Grouping contacts for easier communication

[Previously: Speed Test: Windows Phone IE9 vs. iPhone 4 and Android]

Give Microsoft credit for being consistent with its strategy. And many of the new features do look interesting. But it feels like Microsoft needed something bigger — something like that Kinect integration that it showed off earlier this year — in addition to these types of incremental improvements.

It’s clear that Microsoft is betting heavily on its partnership with mobile giant Nokia to build momentum in the long run. Lees told the press conference this morning that Nokia’s first Windows Phone devices will run the Mango version, and Microsoft already has Nokia devices running Windows Phone Mango in its labs.
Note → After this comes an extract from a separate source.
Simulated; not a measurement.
{"material": "P6₃/mcm Hf₅Ge₃(10-10) on Fm-3m Co₂FeSi(110)", "family": "joints between two conductors", "design": {"substrate": "Co2FeSi", "film": "Hf5Ge3", "fit": 1}, "method": "One abrupt interface between two stoichiometric slabs in vacuum, at 0 K, with the film strained to the substrate. Indices are on the axes of each space group's standard setting. Each crystal was relaxed beforehand in r²SCAN+rVV10 in VASP. The learned potential PET-MAD ranked its faces and endings, and with D3 chose the arrangement, and but for magnetic metals and some other magnets set the film's thinning and inner displacements and each slab's far face, which DFT holds as they are. r²SCAN+rVV10 in our DFT code (PAW, 480 eV, dipole correction) relaxed up to 6 Å on each side of the interface, and the same atoms of each slab alone, for up to three pairs of endings. The values are those of the pair with the highest work of separation less the cost of its two cuts, which is the potential's less what the bare slabs gain in DFT.", "check_against_measurements": {"summary": "The works were compared with published values for 30 pairs. The 6 pairs of solid elements, whose values rest on estimated surface energies, were 0.27 J/m² off (root mean square), but the 24 of a metal on a carbide, nitride or boride, mostly measured as liquid drops and then raised by 28% (the median by which the solid metals' calculated surface energies exceed their liquids' measured surface tensions), were 1.3 J/m² too high on average, and their differences hardly beat predicting none (1.15 against 1.26 J/m²). The work functions of 41 faces, nearly all of elements, were 0.31 eV off, and 0.11 eV too low on average. Works between other compounds, and the distance, are unchecked. About a fifth of the library was added after this comparison: most of its magnets, ordered alloys and semimetals, every crystal of over 24 atoms, and those with Pr, Nd or a noble gas.", "properties": {"work of separation": {"bar": "missed, with an error in a change of 1.18 J/m², against a bar of 0.45 and 1.44 for predicting no change", "least_change_taken_as_resolved": "1.45 J/m²"}, "contact potential": {"bar": "missed, with an error in a change of 0.41 eV, against a bar of 0.30 and 0.82 for predicting no change", "least_change_taken_as_resolved": "0.45 eV"}}}, "warnings": ["r²SCAN often makes a magnetic metal's moments too large, as it may Co₂FeSi's.", "Nothing tests how far the two crystals would react in time, or whether this interface could be grown. Other faces, endings or oxygen contents can give very different values."], "substrate": {"formula": "Co2FeSi", "space_group": "Fm-3m", "lattice_lengths_A": [5.587, 5.587, 5.587], "face": "(110)", "cells_in_the_ending": 1, "outer_planes_before_relaxing": "Co₂FeSi, Co₂FeSi at 2.0 Å", "on_the_relaxed_bare_face": "each element's outermost atom lies at a depth of 0.0 Å for Si, 0.0 Å for Fe and 0.1 Å for Co", "bare_work_function_eV": 4.95}, "film": {"formula": "Hf5Ge3", "space_group": "P6_3/mcm", "lattice_lengths_A": [7.929, 7.929, 5.502], "face": "(10-10)", "cells_in_the_ending": 1, "outer_planes_before_relaxing": "Hf₂, Hf₂ at 0.6 Å, Ge₂ at 0.9 Å, Ge₂ at 2.5 Å", "on_the_relaxed_bare_face": "each element's outermost atom lies at a depth of 0.0 Å for Hf and 0.3 Å for Ge", "note": "The lattice lengths are the unstrained crystal's, and the bare levels the strained film's.", "bare_work_function_eV": 3.72}, "fit": "1 cell of Hf₅Ge₃(10-10) on 2 of Co₂FeSi(110), with [0001] along [001], in 44.1 Å² and 80 atoms; the film is strained by +1.6% and −0.4% in the plane and −0.1% along its normal", "values": {"work_of_separation_J_per_m2": 4.01, "shortest_distance_across_A": 2.52, "contact_potential_eV": -1.23}, "standard_errors": {"work_of_separation_J_per_m2": 0.16, "contact_potential_eV": 0.38, "shortest_distance_across_A": 0.05}, "definitions": {"work_of_separation_J_per_m2": "The energy to part the interface into two relaxed slabs, with the film still strained.", "shortest_distance_across_A": "The shortest distance between an atom of the substrate and one of the film.", "contact_potential_eV": "The film's work function less the substrate's, on the bare faces that join.", "standard_errors": "Rough allowances for tied endings, a field in a slab, charge in r²SCAN's bands or a semimetal's gap on the k-mesh. They aren't statistical, and leave out the method's own error."}, "search": ["the learned potential PET-MAD, with D3's dispersion, relaxed 30 placings of 3 pairs of endings, and has a work of separation of 4.08 J/m² for this one", "Co₂FeSi ends, before relaxing and in one cell of its face, in Co₂FeSi, Co₂FeSi at 2.0 Å", "Hf₅Ge₃ ends, before relaxing and in one cell of its face, in Hf₂, Hf₂ at 0.6 Å, Ge₂ at 0.9 Å, Ge₂ at 2.5 Å", "the potential has no spin, and was given Ni in place of Co and Cr in place of Fe", "in the search, magnetic Co₂FeSi kept its bulk's structure throughout"], "other_endings": ["in the same DFT with Hf₅Ge₃ ending in Ge₂, Hf₂ at 0.4 Å, Hf₂ at 0.9 Å, Hf₂Ge₂ at 2.7 Å, which ranks 0.26 J/m² behind: contact potential −0.47 eV and work of separation 3.69 J/m², with a bare work function of 4.48 eV for Hf₅Ge₃ and Ge–Co nearest across (its joined cell's furthest atom, of Hf, moved 0.48 Å)", "in the same DFT with Hf₅Ge₃ ending in Hf₂Ge₂, Hf₂ at 1.7 Å, Hf₂ at 2.3 Å, Ge₂ at 2.7 Å, which ranks 0.98 J/m² behind: contact potential −1.15 eV and work of separation 3.05 J/m², with a bare work function of 3.80 eV for Hf₅Ge₃ and Ge–Co nearest across (its joined cell's furthest atom, of Si, moved 0.14 Å)", "another pair of endings ties with the first, in this ranking or in the potential's alone, so its values could have come first"], "bonding": "shortest distance across 2.52 Å (Hf–Co, the film's atom first); contacts within 1.17 times their covalent radii and 0.7 Å of both atoms' shortest: Hf–Co 13.6 per nm² at 2.52–2.79 Å, Hf–Fe 9.1 per nm² at 2.71–3.04 Å, Hf–Si 9.1 per nm² at 2.78–3.08 Å", "magnetism": ["bulk Co₂FeSi is ferromagnetic, with 1.5 µB on Co and 3.1 µB on Fe and 6.0 µB for each formula unit, which came lowest from 10 collinear starts in VASP's r²SCAN before it was relaxed, by 186 meV for each magnetic atom; longer and non-collinear orders weren't tried, and the real crystal's may differ", "in our DFT code's spheres, which differ from VASP's, its magnetic atoms nearest the interface have 1.2 to 1.4 µB on Co and 3.0 µB on Fe, against 1.5 µB on Co and 3.2 µB on Fe at the bare face; inside the slab they have 1.5 µB on Co and 3.0 µB on Fe", "with spins started as in the bulk, the joined cell has 67.6 µB, and its parts 69.0"], "moments_of_the_structures_atoms_bohr_magnetons": [1.57, 1.56, 3.11, -0.05, 1.47, 1.47, 3.02, -0.02, 1.46, 1.46, 3.05, -0.02, 1.45, 1.45, 3.05, -0.01, 1.41, 1.41, 2.98, -0.02, 1.2, 1.22, 2.96, -0.01, 1.56, 1.57, 3.11, -0.05, 1.47, 1.47, 3.02, -0.02, 1.46, 1.46, 3.05, -0.02, 1.47, 1.47, 3.05, -0.01, 1.41, 1.41, 3.02, -0.01, 1.36, 1.36, 2.95, -0.01, -0.0, -0.0, -0.0, -0.0, 0.0, 0.0, 0.0, -0.0, 0.0, 0.0, -0.0, -0.0, 0.0, -0.0, 0.0, 0.0, 0.01, 0.01, -0.0, -0.0, 0.01, 0.01, -0.03, -0.03, -0.01, -0.01, 0.02, 0.02, -0.03, -0.11, -0.06, -0.06], "structure": {"cell_A": [[0.0, 5.587, 0.0], [-7.902, 0.0, 0.0], [0.0, 0.0, 38.4]], "symbols": "Co Co Fe Si Co Co Fe Si Co Co Fe Si Co Co Fe Si Co Co Fe Si Co Co Fe Si Co Co Fe Si Co Co Fe Si Co Co Fe Si Co Co Fe Si Co Co Fe Si Co Co Fe Si Hf Hf Ge Ge Hf Hf Hf Hf Ge Ge Ge Ge Hf Hf Hf Hf Hf Hf Ge Ge Hf Hf Hf Hf Ge Ge Ge Ge Hf Hf Hf Hf", "substrate_atoms": 48, "positions_from_the_learned_potential_A": [[-3.95, 4.19, 7.25], [-3.95, 1.4, 7.25], [-1.98, 2.79, 7.25], [-1.98, 0.0, 7.25], [-1.98, 1.4, 9.23], [-1.98, 4.19, 9.23], [-3.95, 0.0, 9.23], [-3.95, 2.79, 9.23], [-3.95, 4.19, 11.2], [-3.95, 1.4, 11.2], [-1.98, 2.79, 11.2], [-1.98, 0.0, 11.2], [-1.98, 1.4, 13.18], [-1.98, 4.19, 13.18], [-3.95, 0.0, 13.18], [-3.95, 2.79, 13.18], [-3.95, 4.19, 15.15], [-3.95, 1.4, 15.15], [-1.98, 2.79, 15.15], [-1.98, 0.0, 15.15], [-1.98, 1.4, 17.13], [-1.98, 4.19, 17.13], [-3.95, 0.0, 17.13], [-3.95, 2.79, 17.13], [0.0, 4.19, 7.25], [0.0, 1.4, 7.25], [-5.93, 2.79, 7.25], [-5.93, 0.0, 7.25], [-5.93, 1.4, 9.23], [-5.93, 4.19, 9.23], [0.0, 0.0, 9.23], [0.0, 2.79, 9.23], [0.0, 4.19, 11.2], [0.0, 1.4, 11.2], [-5.93, 2.79, 11.2], [-5.93, 0.0, 11.2], [-5.93, 1.4, 13.18], [-5.93, 4.19, 13.18], [0.0, 0.0, 13.18], [0.0, 2.79, 13.18], [0.0, 4.19, 15.15], [0.0, 1.4, 15.15], [-5.93, 2.79, 15.15], [-5.93, 0.0, 15.15], [-5.93, 1.4, 17.13], [-5.93, 4.19, 17.13], [0.0, 0.0, 17.13], [0.0, 2.79, 17.13], [-7.74, 1.41, 31.05], [-4.09, 4.2, 31.04], [-4.98, 1.4, 31.15], [-6.85, 4.2, 31.15], [-2.94, 1.4, 29.45], [-0.99, 4.2, 29.45], [-5.91, 2.8, 28.84], [-5.91, 0.01, 28.83], [-3.5, 4.2, 28.44], [-0.43, 1.4, 28.44], [-4.37, 1.41, 26.94], [-7.46, 4.19, 26.94], [-1.96, 2.8, 26.54], [-1.96, 0.01, 26.54], [-4.92, 4.2, 25.99], [-6.91, 1.4, 25.99], [-3.93, 1.42, 24.25], [-7.9, 4.19, 24.25], [-1.09, 1.39, 24.25], [-2.84, 4.21, 24.25], [-6.94, 1.39, 22.52], [-4.88, 4.22, 22.5], [-1.96, 2.8, 21.94], [-1.96, 0.01, 21.97], [-7.38, 4.18, 21.63], [-4.44, 1.43, 21.62], [-0.39, 1.38, 19.98], [-3.52, 4.23, 19.96], [-5.91, 2.8, 19.45], [-5.91, 0.01, 19.57], [-0.86, 4.22, 19.32], [-3.05, 1.39, 19.32]], "relaxed_positions_A": [[-3.95, 4.19, 7.25], [-3.95, 1.4, 7.25], [-1.98, 2.79, 7.25], [-1.98, 0.0, 7.25], [-1.98, 1.4, 9.23], [-1.98, 4.19, 9.23], [-3.95, 0.0, 9.23], [-3.95, 2.79, 9.23], [-3.95, 4.19, 11.2], [-3.95, 1.4, 11.2], [-1.98, 2.79, 11.2], [-1.98, 0.0, 11.2], [-1.98, 1.39, 13.15], [-1.97, 4.2, 13.15], [-3.96, 0.0, 13.18], [-3.95, 2.79, 13.17], [-3.96, 4.19, 15.13], [-3.95, 1.38, 15.14], [-1.98, 2.8, 15.1], [-1.98, -0.0, 15.14], [-1.99, 1.41, 16.99], [-1.96, 4.17, 17.0], [-3.96, -0.1, 17.24], [-3.99, 2.83, 17.08], [0.0, 4.19, 7.25], [0.0, 1.4, 7.25], [-5.93, 2.79, 7.25], [-5.93, 0.0, 7.25], [-5.93, 1.4, 9.23], [-5.93, 4.19, 9.23], [0.0, 0.0, 9.23], [0.0, 2.79, 9.23], [0.0, 4.19, 11.2], [0.0, 1.4, 11.2], [-5.93, 2.79, 11.2], [-5.93, 0.0, 11.2], [-5.93, 1.39, 13.17], [-5.92, 4.19, 13.17], [0.0, -0.0, 13.18], [0.0, 2.8, 13.17], [0.0, 4.21, 15.14], [0.01, 1.39, 15.12], [-5.93, 2.79, 15.16], [-5.93, 0.0, 15.17], [-5.86, 1.39, 17.11], [-5.99, 4.2, 17.12], [0.01, 0.1, 17.23], [0.04, 2.75, 17.08], [-7.74, 1.4, 31.07], [-4.09, 4.2, 31.06], [-4.98, 1.4, 31.17], [-6.84, 4.2, 31.16], [-2.94, 1.4, 29.47], [-0.98, 4.2, 29.47], [-5.91, 2.8, 28.86], [-5.91, 0.0, 28.85], [-3.5, 4.19, 28.46], [-0.42, 1.4, 28.46], [-4.36, 1.41, 26.96], [-7.45, 4.19, 26.96], [-1.96, 2.8, 26.55], [-1.96, 0.0, 26.56], [-4.91, 4.2, 26.01], [-6.91, 1.39, 26.01], [-3.92, 1.41, 24.27], [-7.9, 4.18, 24.27], [-1.08, 1.39, 24.27], [-2.84, 4.21, 24.27], [-6.92, 1.39, 22.56], [-4.9, 4.21, 22.55], [-1.96, 2.8, 21.97], [-1.96, 0.01, 21.97], [-7.39, 4.19, 21.62], [-4.42, 1.41, 21.61], [-0.39, 1.37, 20.05], [-3.52, 4.23, 20.04], [-5.91, 2.8, 19.46], [-5.91, 0.0, 19.53], [-0.89, 4.16, 19.29], [-3.02, 1.44, 19.28]], "largest_force_eV_per_A": 0.075}, "run_times": ["structure search with the learned potential PET-MAD and D3 (80 atoms): 196 s on 16 vCPUs (AMD EPYC).", "r²SCAN+rVV10 relaxation of a slab in our DFT code, 7 runs (32 to 80 atoms): 62 to 3,042 s each on 16 vCPUs (AMD EPYC).", "r²SCAN+rVV10 single point of a slab in our DFT code, 7 runs (32 to 80 atoms): 33 to 1,854 s each on 16 vCPUs (AMD EPYC, Intel Xeon)."]}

In the meantime, the iPhone and Android are going strong, and Windows Phone devices were outpaced even by legacy Windows Mobile handsets in the first quarter.

Microsoft will be broadening the market for Windows Phone with the new release, expanding to new parts of the world, and Lees said the potential market for Mango will be four times the size as it was for Windows Phone 7.

Existing hardware partners LG, Samsung and HTC will launch new phones running the Mango update. (Dell was noticeably absent from a Microsoft slide showing its hardware partners’s during today’s event.) New hardware partners will include Acer, Fujitsu and ZTE. Windows Phone Mango also will support phones running on 4G networks.

More than 18,000 apps are available now in the Windows Phone Marketplace. In conjunction with today’s announcements, the company released the beta of the Mango developer tools, allowing app makers to take advantage of the new features.

The first Windows Phones running Mango will be available this fall. The new features will also be available as a free update to existing Windows Phone 7 users.